Re: Directory layout for a large Django application (not project)

2012-01-10 Thread Tom Evans
On Tue, Jan 10, 2012 at 6:13 PM, IgorS  wrote:
> First of all, thanks a lot to everyone who replied :-)
>
> Tom:
>
> As i mentioned, i am new to Django and could be missing big parts.
> Please do not hate me too much for my naivete :-)

Never apologise for trying to learn :) It took me a really long time
to get to grips with how apps should interact with projects. You've
avoided many of the problems I encounter with my production sites :)

> But I have some doubts regarding the templates. And the doubts come
> exactly from that [explicit vs. implicit] perspective. Why not making
> it more explicit? I mean to change it in a way that there is no need
> to relay on the order in which Django searches for the templates. The
> order is defined at the project level and this unnecessarily couples
> my application with the project.

Python programming tends to have at least two golden rules*:

1) Explicit is better than implicit
2) Don't repeat yourself

Sometimes I feel that that these two rules are at odds with each
other, and this would be one of those cases. It would be more explicit
to manually resolve the template that you want in the view, but then
we would have to manually resolve which template in every view :)

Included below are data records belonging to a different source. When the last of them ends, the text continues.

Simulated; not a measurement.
{"formula": "NiTa2O6", "space_group": "P4_2/mnm", "property": "the electronic and static permittivities, Born charges and optical vibrations at Γ", "method": {"name": "the dielectric response, starting from the crystal as relaxed in r²SCANh", "program": "our DFT code", "run_in": "r²SCAN, with HSE06's ε∞", "as_run": ["A magnet's response isn't set up here in r²SCANh, so the crystal was relaxed again in r²SCAN. Its cell is then 0.4% larger, and its gap on the k-mesh is 2.80 eV."], "in_general": "Perturbation theory gives the electronic permittivity and, except in most magnets, the Born charges. Where it can't take the ground state's functional, another stands in. Harmonic vibrations give the ions' part. Against measurements, r²SCAN's electronic permittivity was typically 5% off (HSE06's 2%), at worst 31% high or 66% low, and the top frequency 3%. Across 120 crystals, r²SCAN's static permittivity was typically 4% off below 20, and 21% above. Our DFT code gives the electrons' response and force constants. A repeat uses VASP. Our own scripts take slopes where runs give only forces or Berry phases, impose symmetry and sum rules, find the modes, and apply Gonze and Lee's formulas."}, "notes": ["A magnet's response isn't set up here in r²SCANh, so the crystal was relaxed again in r²SCAN. Its cell is then 0.4% larger, and its gap on the k-mesh is 2.80 eV."], "caution": "Some of these results are doubtful; see the notes after them.", "structure": {"cell": {"a": 4.716, "c": 9.086}, "sites": [["Ni", "2a", 0, 0, 0], ["Ta", "4e", 0, 0, 0.3314], ["O", "4f", 0.3098, 0.3098, 0], ["O", "8j", 0.2973, 0.2973, 0.3259]], "relaxed_in": "r²SCANh", "starting_structure": "a measured one from the Crystallography Open Database"}, "values": {"electronic_permittivity": "4.83 (in HSE06, on the structure from r²SCAN)", "static_permittivity": 29.5, "refractive_index": "2.197 (in HSE06, on the structure from r²SCAN)", "birefringence": "0.101 (in HSE06, on the structure from r²SCAN)", "lowest_optical_vibration_at_Γ_in_cm⁻¹": "29 (in r²SCAN)", "highest_vibration_at_Γ_without_the_longitudinal_shift_in_cm⁻¹": "882 (in r²SCAN)", "highest_vibration_at_Γ_with_the_longitudinal_shift_in_cm⁻¹": 882}, "notes_on_the_results": {"notes": ["Our DFT code calculated the vibrations at Γ and the Born charges in r²SCAN, from the forces and the Berry phases with atoms moved, for the relaxed crystal, in its magnetic order and averaged over that order's domains. Perturbation theory here doesn't take that functional with spin, so the electronic permittivity is HSE06's, on the same structure. The field's k-mesh was a little too coarse. So the response is corrected by half of the change that PBEsol+U shows from that mesh to a converged one, since HSE06's electronic permittivity changed by about that share in our tests. Uncorrected, its mean is 4.78. In our tests HSE06's electronic permittivity was 5% below the measured one in MnO, and 7 to 25% below PBEsol+U's in four oxides.", "Electronic permittivity ε∞, with the ions held: 4.68 in the plane of a and b and 5.12 along c, with a mean of 4.83. Well below the gap and above the vibrations, the mean gives a refractive index of 2.197, and the birefringence is 0.101, with the higher index for a field along c.", "Born charges in e, as means over directions: Ni +2.18 (principal values +1.77, +2.31 and +2.45), Ta +7.37 (principal values +6.14, +7.91 and +8.07), O1 −2.68 (principal values −3.98, −2.85 and −1.20), O2 −2.89 (principal values −5.19, −2.23 and −1.25).", "Static permittivity, with the ions free and the cell held: 27.2 in the plane of a and b and 34.1 along c, with a mean of 29.5. Of the 24.6 that the ions add to the mean, 7.88 comes from the vibration at 279 cm⁻¹ (kinetic energy 71% O and 23% Ni), 4.46 from that at 249 cm⁻¹ (56% O, 32% Ni and 12% Ta) and 4.26 from that at 239 cm⁻¹ (44% Ni, 36% Ta and 20% O). The lowest vibration that adds 0.1 or more is at 194 cm⁻¹ (59% Ni, 25% Ta and 15% O), and adds 3.24. The polar vibrations' mean frequency, weighted by what each adds and taken over inverse squares, is 256 cm⁻¹.", "Optical vibrations at Γ, without the longitudinal shift, run from 29 to 882 cm⁻¹, and number 51. The lowest one's kinetic energy is 99% Ta, and the highest one's 99% O. With the field that a long polar wave brings, the polar vibrations reach 871 cm⁻¹ at most, so the highest frequency is still the 882 of one that isn't polar.", "For comparison, the crystal was relaxed again and calculated wholly in PBEsol, with a U of 6.2 eV on Ni. Its volume there is 0.3% larger. That gives a mean electronic permittivity of 5.66 and a static one of 30.6, with the lowest vibration at 32 cm⁻¹."], "on_the_method": {"caveats": ["Our DFT code calculated the vibrations at Γ and the Born charges in r²SCAN, from the forces and the Berry phases with atoms moved, for the relaxed crystal, in its magnetic order and averaged over that order's domains. Perturbation theory here doesn't take that functional with spin, so the electronic permittivity is HSE06's, on the same structure. The field's k-mesh was a little too coarse. So the response is corrected by half of the change that PBEsol+U shows from that mesh to a converged one, since HSE06's electronic permittivity changed by about that share in our tests. Uncorrected, its mean is 4.78. In our tests HSE06's electronic permittivity was 5% below the measured one in MnO, and 7 to 25% below PBEsol+U's in four oxides."]}}, "run_times": {"this_calculation": ["Our DFT code, r²SCAN single point (36 atoms, 24 k-points, spin-polarised): 47 s on 4 vCPUs (AMD EPYC).", "Our DFT code, r²SCAN single point (36 atoms, 90 k-points, spin-polarised): 94 s on 16 vCPUs (Intel Xeon).", "Our DFT code, r²SCAN relaxation (36 atoms, 24 k-points, spin-polarised, 6 steps): 2.4 min on 16 vCPUs (Intel Xeon).", "Our DFT code, r²SCAN single point with band energies, 3 runs (36 atoms, 90 k-points, spin-polarised): from 61 s (bands at 16 k-points) to 4.4 min (bands at 56 k-points) on 16 vCPUs (Intel Xeon), summing to 7.1 min.", "Our DFT code, r²SCAN finite-difference Γ-point phonons with their ground state (36 atoms, 32 k-points, spin-polarised): 42 min on 16 vCPUs (AMD EPYC).", "Our DFT code, r²SCAN single point with Berry-phase polarisation, 31 runs (36 atoms, 72 k-points, spin-polarised): 1.7 to 12 min each on 16 vCPUs, summing to 2.7 h.", "Our DFT code, HSE06 single point (36 atoms, 12 k-points, spin-polarised): 4.0 min on 16 vCPUs (AMD EPYC).", "Our DFT code, HSE06 DFPT permittivity and Born charges with their ground state (36 atoms, 12 k-points, spin-polarised): 32 min on 32 vCPUs (AMD EPYC).", "Our DFT code, PBEsol+U single point (36 atoms, 24 k-points, spin-polarised): 56 s on 4 vCPUs (Intel Xeon).", "Our DFT code, PBEsol+U single point, 2 runs (36 atoms, 90 k-points, spin-polarised): 74 to 95 s each on 16 vCPUs (Intel Xeon).", "Our DFT code, PBEsol+U single point with band energies, 4 runs (36 atoms, 90 k-points, spin-polarised): from 39 s (bands at 15 k-points) to 2.5 min (bands at 55 k-points) on 16 vCPUs, summing to 5.5 min.", "Our DFT code, PBEsol+U DFPT permittivity and Born charges with their ground state, 2 runs (36 atoms, spin-polarised): 2.5 min (12 k-points) and 5.5 min (24 k-points, 96-point k-mesh for the field's response in a reduced basis) on 16 vCPUs (AMD EPYC).", "Our DFT code, PBEsol+U relaxation (36 atoms, 24 k-points, spin-polarised, 6 steps): 61 s on 16 vCPUs (AMD EPYC).", "Our DFT code, PBEsol+U DFPT Γ-point phonons, permittivity and Born charges with their ground state (36 atoms, 24 k-points, 96-point k-mesh for the field's response in a reduced basis, spin-polarised): 47 min on 16 vCPUs (AMD EPYC).", "Together these used 93 vCPU-hours."]}}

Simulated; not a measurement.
{"formula": "AgAlS0.5Se1.5", "space_group": "I-42d", "property": "random alloy", "of": {"alloy": "AgAl(S1-xSex)2", "x": 0.75}, "method": {"name": "r²SCAN on a special quasirandom cell of 96 atoms, at 0 K and without the entropy of mixing; the gap is HSE06's without spin–orbit coupling, self-consistent on one k-point, plus what a dense mesh adds in the end members, and with degenerate band edges averaged", "program": "The DFT code, and icet 4.0 for the arrangement", "known_error": "In our tests on 14 alloys of tetrahedral semiconductors, the gap (with spin–orbit coupling, where that was calculated) was on average 0.2 eV narrower than the measured one (mostly at low temperature); outside the nitrides the bowing was on average 0.1 eV off, and usually too small; and six alloys' interaction parameters lay on average 0.03 eV from those fitted to phase diagrams, usually above."}, "notes": ["The gap with spin–orbit coupling is HSE06's, less the 0.03 eV that the coupling takes from the end members' gaps in r²SCAN, in proportion.", "The distances are means over each shared site's 4 nearest atoms.", "The formation energy is relative to fcc Ag, fcc Al, orthorhombic S₈ and trigonal Se."], "values": {"band_gap_eV": 2.47, "band_gap_with_spin_orbit_eV": 2.44, "gap_type": "direct", "valence_top_at": "Γ", "conduction_bottom_at": "Γ", "bowing_at_this_x_eV": 0.29, "end_members_gaps_in_this_structure_eV": {"AgAlS2": 3.16, "AgAlSe2": 2.31}, "mixing_energy_meV_per_atom": 3.9, "interaction_parameter_eV_per_shared_site": 0.042, "formation_energy_eV_per_atom": -0.78, "density_g_per_cm3": 4.72, "volume_Å3_per_atom": 23.7, "volume_above_vegards_law_percent": -0.1, "mean_nearest_neighbour_distances_Å": {"Ag–S": 2.57, "Ag–Se": 2.67, "Al–S": 2.27, "Al–Se": 2.39}}, "structure": {"cell": {"a": 5.933, "c": 10.775}, "sites": [["Ag", "4a", 0, 0, 0], ["Al", "4b", 0, 0, 0.5], [{"S": 0.25, "Se": 0.75}, "8d", 0.2893, 0.25, 0.125]], "relaxed_in": "r²SCAN", "starting_structure": "one between the relaxed AgAlS2 and AgAlSe2, both begun in the structure of AgAlS2, which is a measured one from the Crystallography Open Database"}, "ground_state": {"method": "r²SCAN", "program": "dft", "energy_above_hull_meV_per_atom": 4}, "notes_on_the_results": {"notes": ["The structure is the supercell's average, in AgAlS2's symmetry, and the atoms lie up to 0.27 Å from its sites. A learned potential took the relaxation's first steps, and DFT finished it.", "Another structure of this formula, one from OQMD in space group C2, lies 1 meV per atom below the crystal, which counts as a tie, and has nearly the same volume."]}, "run_times": {"this_property": ["r²SCAN single point, 6 runs (8 atoms): from 5 s (245 k-points) to 20 s (96 k-points) on 4 vCPUs (AMD EPYC), summing to 72 s.", "r²SCAN relaxation, 2 runs (8 atoms, 75 k-points, 4 steps): 5 to 14 s each on 4 vCPUs (AMD EPYC).", "r²SCAN relaxation (96 atoms, 2×2×2 k-mesh, 4 steps): 2.1 min on 16 vCPUs (AMD EPYC).", "r²SCAN single point with band energies, 6 runs (8 atoms): from 5 s (75 k-points, bands at 39 k-points) to 16 s (75 k-points, bands at 49 k-points) on 4 vCPUs (AMD EPYC), summing to 51 s.", "r²SCAN single point with band energies (96 atoms, 1 k-point, bands at 9 k-points): 89 s on 16 vCPUs (AMD EPYC).", "The learned potential PET-MAD, first guess at the structure, which DFT may not use (8 atoms): 10 s on 4 vCPUs (AMD EPYC).", "The learned potential PET-MAD, relaxations of the shaken end members, with the choice of their supercell (96 atoms): 66 s on 4 vCPUs (AMD EPYC).", "HSE06 single point with band energies, 4 runs (8 atoms, bands at 4 k-points): from 19 s to 34 s (both of those: 12 k-points) on 16 vCPUs (AMD EPYC), summing to 1.9 min.", "icet and the learned potential PET-MAD, search for a special quasirandom structure, and its relaxation to start DFT from (96 atoms): 46 s on 4 vCPUs (Intel Xeon).", "r²SCAN+SOC single point with band energies, 2 runs (8 atoms, 12 k-points, bands at 4 k-points): 16 to 26 s each on 4 vCPUs (AMD EPYC).", "HSE06 single point with unfolded bands (96 atoms, 1 k-point, bands at 3 k-points): 31 min on 32 vCPUs (Intel Xeon).", "Together these used 18 vCPU-hours.", "Its runs, timed or not, include those on its pure end members."]}}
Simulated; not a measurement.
{"formula": "Ac3Si2S8I", "space_group": "C2/c", "property": "point defect", "of": {"defect": "I vacancy"}, "method": {"name": "HSE06 supercell at one k-point, with the atoms held where r²SCAN+rVV10 left them after a search in PBEsol, and corrected for its size", "program": "VASP 6.6.1, with our DFT code for the band gap and the permittivities, and pydefect 0.10.1 for the correction", "known_error": "Seven anion vacancies' levels were 0.5 eV from measured ones on average."}, "notes": ["Charges from +1 to −1 were calculated, in a supercell of 84 atoms whose images lie 11.1 Å apart. There, at one mean-value k-point, away from Γ, VASP relaxed seven defect structures with PBEsol, and then, with r²SCAN+rVV10, the best at each charge that the defect held. A relaxation stops, often at its first step in the second functional, once it is predicted to gain under 4 meV more in the first or 8 meV in the second, and that gain is counted. One that runs out of steps may have up to 50 meV left. The size correction (after Kumagai and Oba) uses a static permittivity of 10.8 to 12.1 by axis.", "Only the nearest neighbours are listed, so longer bonds may be left out.", "The remaining notes are on the crystal's structure and ground state.", "The gap in r²SCAN+rVV10 is typically 20 to 30% too narrow, by our tests."], "caution": "Some of these results are doubtful; see the notes after them.", "structure": {"cell": {"a": 16.533, "b": 8.113, "c": 11.149, "beta": 98.15}, "sites": [["Ac", "4e", 0, 0.0891, 0.25], ["Ac", "8f", 0.1953, 0.3831, 0.6782], ["Si", "8f", 0.1599, 0.0374, 0.0304], ["S", "8f", 0.0702, 0.1467, 0.5416], ["S", "8f", 0.1457, 0.2379, 0.1461], ["S", "8f", 0.1515, 0.1042, 0.8459], ["S", "8f", 0.2223, 0.4313, 0.4146], ["I", "4e", 0, 0.5155, 0.25]], "relaxed_in": "r²SCAN+rVV10", "starting_structure": "a guess, made by putting other elements into another crystal's structure, and relaxing or resizing it with learned potentials"}, "values": {"host_band_gap_eV": 4.01, "stable_charges": [1, -1], "transition_levels": [{"charges": "+1/-1", "above_valence_band_eV": 3.06, "below_conduction_band_eV": 0.94}]}, "ground_state": {"method": "r²SCAN+rVV10", "program": "our DFT code", "energy_above_hull_meV_per_atom": 0, "magnetic_order": "none"}, "notes_on_the_results": {"notes": ["VASP then ran HSE06 on three of the defect's structures and on the perfect cell, with the atoms held. Those are the states that were stable in r²SCAN or might become so, and the hybrid hasn't tested any other charge. The valence-band top is the perfect cell's highest level, moved by r²SCAN's step from its k-point to the true top, and the gap of 4.0 eV is HSE06's by our DFT code. These values leave out spin–orbit coupling, which narrows the ground state's gap by 0.08 eV.", "As the Fermi level rises through the gap, the defect's charge goes from +1 to −1. (+1/−1) lies 3.06 eV above the valence-band top and 0.94 eV below the conduction-band bottom. It takes more than one electron at once (negative U), and there the charge 0 lies 0.53 eV higher.", "Counting from the valence-band top, the study from r²SCAN+rVV10's energies, in the same gap, has (+1/−1) at 2.94 eV.", "At a charge of +1, its 3 nearest Ac (at first 3.46 to 3.53 Å away) move about 0.2 Å outwards, and its 8 nearest S (at first 3.61 to 4.02 Å away) move about 0.05 Å inwards. At a charge of −1, one S atom nearby moves 2.9 Å, into the empty site, and then has 2 Ac at 2.85 Å.", "HSE06 often makes so wide a gap too narrow, by a few tenths of an eV or, in the widest, by over 2 eV, so levels may lie further from one edge or both than is given, and one just inside the true gap may be missed."]}, "run_times": {"this_property": ["Our DFT code, r²SCAN single point (28 atoms, 18 k-points): 1.7 min on 4 vCPUs (Intel Xeon).", "Our DFT code, r²SCAN single point (28 atoms, 64 k-points): 20 s on 16 vCPUs (AMD EPYC).", "Our DFT code, r²SCAN single point with band energies, 4 runs (28 atoms): from 19 s (18 k-points, bands at 24 k-points) to 1.9 min (18 k-points, bands at 50 k-points) on 16 vCPUs, summing to 3.4 min.", "Our DFT code, HSE06 single point with band energies (28 atoms, 9 k-points, bands at 1 k-point): 5.7 min on 32 vCPUs (Intel Xeon).", "Our DFT code, r²SCAN DFPT Γ-point phonons, permittivity and Born charges with their ground state (28 atoms, 18 k-points, 144-point k-mesh for the field's response in a reduced basis): 85 min on 16 vCPUs (Intel Xeon).", "pydefect, finite-size charge corrections, 10 runs: 2 to 3 s each on 4 vCPUs (Intel Xeon), summing to 22 s.", "Its runs, timed or not, include those on the perfect crystal, and the semilocal search for the defect's structures."]}}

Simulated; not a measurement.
{"formula": "Zn3Ni2Mn4O12", "space_group": "C2/c", "property": "effective masses", "method": {"name": "r²SCAN+U without spin–orbit coupling or phonons, as the bare bands' conductivity masses, averaged over each edge's carriers at 300 K", "program": "The DFT code and BoltzTraP2 26.3.1"}, "notes": ["A carrier's mass is the harmonic mean over directions.", "The distance to the next band is the least at one k-point, among the states within 0.1 eV of the edge.", "A density-of-states mass is that of one band with both spins which would hold as many carriers.", "The moments are held in their order, which a real crystal may have lost at 300 K. Another order, even of nearly the same energy, can halve or double a heavy mass.", "Values are capped at 50 mₑ. A heavier mass is only rough, and the interpolation's noise can make it far too light.", "These masses can depend strongly on the U, and with the same U two codes differed by a quarter in one of our tests. Real carriers in such a crystal may hop as small polarons, which are left out.", "Coordinates of k are in the reciprocal axes of the conventional cell.", "The remaining notes are on the crystal's structure and ground state.", "In our tests on oxides, the gap in r²SCAN with a U missed measured ones by 0.5 eV on average, and was about as often too wide as too narrow.", "r²SCAN+U can choose the wrong magnetic order, or give one to a crystal that really has none."], "caution": "Some of these results are doubtful; see the notes after them.", "structure": {"cell": {"a": 8.315, "b": 8.422, "c": 13.035, "beta": 107.79}, "sites": [["Zn", "4e", 0, 0.8646, 0.25], ["Zn", "8f", 0.1598, 0.3613, 0.5838], ["Ni", "8f", 0.0864, 0.2454, 0.1685], ["Mn", "4a", 0, 0, 0], ["Mn", "4c", 0.25, 0.25, 0], ["Mn", "8f", 0.1634, 0.493, 0.3338], ["O", "8f", 0.0229, 0.2248, 0.0041], ["O", "8f", 0.0747, 0.4946, 0.1775], ["O", "8f", 0.1043, -0.0005, 0.1632], ["O", "8f", 0.1562, 0.2703, 0.3293], ["O", "8f", 0.1733, 0.276, 0.843], ["O", "8f", 0.2385, 0.4942, 0.4865]], "relaxed_in": "r²SCAN+U (U = 2.4 eV on Ni and 1.7 eV on Mn)", "starting_structure": "a calculated one from the Materials Project"}, "values": {"electron_mass_mₑ": 0.59, "electron_masses_by_direction_mₑ": {"along b": 0.49, "at 17° from a": 0.6, "at 17° from the normal to the ab plane": 0.73}, "electron_density_of_states_mass_mₑ": 0.36, "effective_density_of_conduction_states_at_300_K_per_cm3": 5.5e+18, "conduction_bottom_at": "zone-boundary point k = (0, 1, 0)", "distance_to_the_next_conduction_band_of_its_spin_eV": 0.25, "distance_to_the_conduction_bottom_of_the_other_spin_eV": 1.31, "hole_mass_mₑ": 6.4, "hole_masses_by_direction_mₑ": {"along b": 3.7, "along a": 5.3, "normal to the ab plane": "over 50"}, "hole_density_of_states_mass_mₑ": 5.1, "effective_density_of_valence_states_at_300_K_per_cm3": 2.9e+20, "valence_top_at": "Γ", "distance_to_the_next_valence_band_of_its_spin_eV": 0.0, "distance_to_the_valence_top_of_the_other_spin_eV": 0.67}, "ground_state": {"method": "r²SCAN+U", "program": "dft", "energy_above_hull_meV_per_atom": 12, "magnetic_order": "ferrimagnetic"}, "notes_on_the_results": {"notes": ["Holes, whose edge lies at Γ: 3.70 mₑ along b, 5.28 along a and 96 normal to the ab plane, with a harmonic mean of 6.38. Their density-of-states mass, that of one band with both spins which would hold as many carriers as all their valleys do, is 5.14 mₑ. At the edge's own wavevector, the next band of its spin lies 0.01 eV lower. Among the states within 0.1 eV of the edge, that vertical distance falls to zero. The other spin's edge lies about 0.67 eV lower.", "The gap of these bands, 0.37 eV, is well under HSE06's, 1.62, but HSE06 can overstate the gaps of such compounds, so either may be the nearer.", "The real crystal may be a metal, without these band edges."], "on_the_method": {"known_error": "We have no test on magnets or on bands as narrow as its holes', whose masses depend strongly on the functional and the U, and whose real carriers often hop as small polarons."}}, "run_times": {"this_property": ["r²SCAN+U single point with band energies, 9 runs (42 atoms, 120 k-points, spin-polarised): from 45 s (bands at 44 k-points) to 2.5 min (bands at 160 k-points) on 16 vCPUs, summing to 14 min.", "BoltzTraP2, band interpolation and Boltzmann transport (42 atoms, 7 bands, 458 irreducible k-points): 25 s on 4 vCPUs (AMD EPYC).", "Together these used 3.7 vCPU-hours."]}}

So instead, the best way is to explicitly include the app name in the
template name, by keeping templates in a subdirectory named after the
app, and allow simple template loaders to find it. This actually
reduces coupling, as another poster has alluded to, as you can
override a specific app's template on the project level. As an
example, when using django's admin app, you can override specific
templates by creating the appropriately named template in your project
template directory:

https://docs.djangoproject.com/en/1.3/ref/contrib/admin/#overriding-admin-templates

If the view manually resolved the template to use, you would need to
provide a mechanism to allow a project to override an app template.
Remember that the app author is not necessarily the project author.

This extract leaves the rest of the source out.